Why do some religious groups handle snakes? — Bob Prichard

The practice of handling snakes in worship comes from a misunderstanding of the words of Christ recorded in Mark 16:17-18. In this passage, Jesus said, these signs shall follow them that believe; In my name shall they cast out devils; they shall speak with new tongues; They shall take up serpents; and if they drink any deadly thing, it shall not hurt them; they shall lay hands on the sick, and they shall recover. Some people take the words, They shall take up serpents, to be a promise to all Christians that they will be able to handle snakes without harm. Study of the context of the statement shows, however, that Christ did not make the promise to all believers, but to the apostles alone.
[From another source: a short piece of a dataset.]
Neural-network predictions for real and hypothetical materials.

ML-r2SCAN+U run on Ag2FeF4 (Pbam) finished: estimated band gap Eg = 0.43 eV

The two preceding verses record Christ’s words to the apostles. And he said unto them, Go ye into all the world, and preach the gospel to every creature. He that believeth and is baptized shall be saved; but he that believeth not shall be damned (Mark 16:15-16). Verse 15 is addressed directly to the apostles, he said unto them [note the plural them]. Verse 16 speaks of what the individual believer may do: He that believeth and is baptized shall be saved [note the singular he]. Verse 17 returns to the plural, these signs shall follow [or accompany (ASV)] them that believe. The promise of casting out devils, speaking in tongues, taking up serpents, drinking poison, and healing the sick all applied to the apostles only, and not to all Christians.

There is no biblical evidence that anyone other than the apostles was ever able to perform this miracle. Acts 28:3-5 describes the fulfillment of this promise, as a deadly viper on the island of Malta bit the apostle Paul, with no harmful effect. Even if the promise to take up serpents without harm was made to all Christians in the early church, the promise would no longer be in effect today, because the New Testament age of miracles has passed. After discussing the miraculous spiritual gifts available in the early church (1 Corinthians 12), Paul stated, whether there be prophecies, they shall fail; whether there be tongues, they shall cease; whether there be knowledge, it shall vanish away (1 Corinthians 13:8). Paul was declaring that the gifts of prophecy, tongues and knowledge, representative of all the gifts he had discussed in the previous chapter, would cease. He continued, For we know in part, and we prophesy in part. But when that which is perfect is come, then that which is in part shall be done away (1 Corinthians 13:9-10). The miraculous spiritual gifts were necessary for the development of the early church and the confirmation of the gospel (as in Acts 28:3-5), but the gifts ceased with the completion of the perfect revelation of God in the New Testament.

When Satan challenged Jesus to throw himself from the pinnacle of the temple, Jesus said, Thou shalt not tempt the Lord thy God (Matthew 4:7). Taking up serpents is dangerous and illegal, and would fall in the same class as what Jesus refused to do for Satan in leaping from the pinnacle of the temple. Taking up serpents is not scriptural worship!